(Task list):
(a) According to the passage on the boot countdown screen, which commit addressed the problem more recently?
(b) List the four numbered shortcomings of the solution that the passage on the boot countdown screen describes, giving each one in a single short sentence.

(Passage to read):
* * * * * * * * *

More recently, the problem has been addressed by commit a5db51a,
which presents a screen with a countdown to the user, where they can
interrupt boot and choose to have fallback always chain-load the new
entry instead of restarting the system, to break out of the reboot loop.
While this solution works, it has a few shortcomings:

 1. It makes an otherwise glitch-free boot process not smooth anymore.
 2. The message presented is not accessible / potentially scary for
    non-technical users: if they press a key to interrupt the boot
    process, the meaning of each option is not really clear for users
    not familiar with how shim and fallback work.
 3. The whole experience is made a bit worse by the fact that after
    selecting "Continue boot" / "Always continue boot", the screen will
    remain frozen until something else draw on the framebuffer. If GRUB
    is configured to be quiet, for a glitch-free boot, this may last
    several seconds until the kernel has started and loaded the
    manufacturer logo from BGRT, which gives the impression that the
    whole boot process froze.
 4. This Boot Option Restoration screen overwrites all the debug
    information printed before it is displayed, essentially neutering
    FALLBACK_VERBOSE or SHIM_VERBOSE and making it impossible to enable
    debug without rebuilding fallback.

* * * * * * * * *

(Given information):
Relaxed structures from a DFT study of Bi on Se's site in free-standing monolayer SnSe (puckered)

They can include metastable forms and reference structures, such as a clean host or a free molecule. Learned potentials proposed many of the starting structures, and made any amorphous part.

A slab (BiSe49Sn50, charge +1), relaxed in r2SCAN+rVV10:
100
Lattice="20.8404 0 0 0 22.4615 0 0 0 19" pbc="T T F"
Sn 16.641 0.014 7.795
Sn 4.193 0.091 7.816
Se 18.785 2.624 7.848
Sn 16.665 4.529 7.847
Sn 0.059 4.557 7.788
Sn 4.199 4.559 7.824
Sn 0.002 9.027 7.848
Sn 20.828 17.947 7.776
Sn 16.65 17.984 7.85
Se 2.076 20.663 7.845
Sn 8.34 0.027 7.852
Sn 12.488 0.014 7.852
Sn 8.345 4.538 7.868
Sn 12.491 4.54 7.858
Sn 4.189 9.041 7.857
Sn 8.364 9.045 7.883
Sn 12.536 8.991 7.943
Sn 16.692 9.027 7.862
Sn 4.178 13.491 7.874
Sn 8.359 13.504 7.949
Sn 12.506 13.537 7.909
Sn 16.655 13.507 7.879
Sn 20.835 13.491 7.855
Sn 4.14 18.035 7.911
Sn 8.312 18.03 7.912
Sn 12.481 17.989 7.889
Se 2.112 2.672 8.028
Se 18.741 20.633 7.991
Sn 20.817 0.116 8.123
Se 6.261 2.661 8.093
Se 10.423 2.664 8.114
Se 14.581 2.667 8.061
Se 10.448 7.142 8.121
Se 14.644 7.085 8.111
Se 2.095 7.163 8.075
Se 6.284 7.183 8.084
Se 18.747 7.156 8.096
Se 2.09 11.629 8.111
Se 6.288 11.624 8.14
Se 18.745 11.631 8.114
Se 14.561 11.656 8.149
Se 2.101 16.116 8.1
Se 14.56 16.105 8.108
Se 18.75 16.108 8.083
Se 6.237 20.641 8.118
Se 10.409 20.607 8.141
Se 14.58 20.607 8.114
Se 10.441 11.621 8.167
Se 10.381 16.148 8.167
Se 6.213 16.162 8.162
Se 0.01 18.39 10.443
Sn 1.977 20.316 10.446
Se 4.149 0.393 10.513
Se 8.334 0.411 10.526
Se 12.498 0.411 10.518
Se 16.678 0.463 10.49
Sn 18.678 2.284 10.465
Se 0.013 4.892 10.468
Se 8.335 4.906 10.538
Se 12.536 4.898 10.547
Se 4.208 4.957 10.495
Se 4.171 9.386 10.531
Se 16.669 9.4 10.531
Se 20.838 9.381 10.519
Se -0.002 13.872 10.522
Se 4.163 13.863 10.545
Se 16.68 13.892 10.547
Se 16.645 18.316 10.519
Se 16.827 4.724 10.56
Se 12.559 9.334 10.614
Se 8.365 9.382 10.565
Se 8.317 13.89 10.619
Se 12.488 13.905 10.578
Se 8.291 18.406 10.586
Se 12.499 18.369 10.565
Se 4.049 18.496 10.601
Sn 18.736 20.267 10.646
Sn 14.536 2.305 10.731
Sn 2.216 2.381 10.722
Sn 2.103 6.785 10.747
Sn 6.254 2.272 10.76
Sn 10.414 2.282 10.782
Sn 14.645 6.698 10.761
Sn 6.271 6.817 10.761
Sn 10.414 6.769 10.791
Sn 18.817 6.75 10.763
Sn 6.262 11.246 10.813
Sn 10.465 11.227 10.836
Sn 2.081 11.252 10.787
Sn 14.609 11.263 10.822
Sn 18.758 11.256 10.789
Sn 2.07 15.733 10.776
Sn 6.23 15.742 10.819
Sn 10.415 15.764 10.839
Sn 14.597 15.779 10.791
Sn 18.754 15.751 10.762
Sn 10.401 20.249 10.815
Sn 14.581 20.204 10.781
Sn 6.233 20.318 10.794
Bi 0.073 0.292 11.224

A slab (BiSe49Sn50, charge +1), relaxed in HSE06:
100
Lattice="20.9809 0 0 0 22.5508 0 0 0 19" pbc="T T F"
Sn 16.738 0.018 7.837
Sn 4.241 0.127 7.825
Sn 20.941 18.003 7.783
Se 2.093 20.766 7.756
Sn 8.407 0.039 7.89
Sn 12.567 0.009 7.902
Sn 16.782 4.532 7.941
Sn 0.066 4.57 7.872
Sn 4.231 4.593 7.873
Sn 8.418 4.574 7.903
Sn 12.579 4.563 7.922
Sn 16.815 9.046 7.939
Sn 0.001 9.054 7.916
Sn 4.219 9.073 7.909
Sn 8.423 9.092 7.934
Sn 4.198 13.542 7.929
Sn 20.97 13.533 7.904
Sn 16.765 13.557 7.934
Sn 12.546 18.05 7.926
Sn 16.739 18.054 7.891
Se 18.929 2.617 7.952
Sn 12.636 9.023 8.004
Sn 8.412 13.55 7.995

* * * * * * * * *

(Responses to the tasks):
(a) Commit a5db51a.

(b)
- It makes an otherwise glitch-free boot process not smooth anymore.
- The message presented is not accessible and is potentially scary for non-technical users.
- After "Continue boot" or "Always continue boot" is selected, the screen remains frozen until something else draws on the framebuffer.
- The Boot Option Restoration screen overwrites all the debug information printed before it is displayed.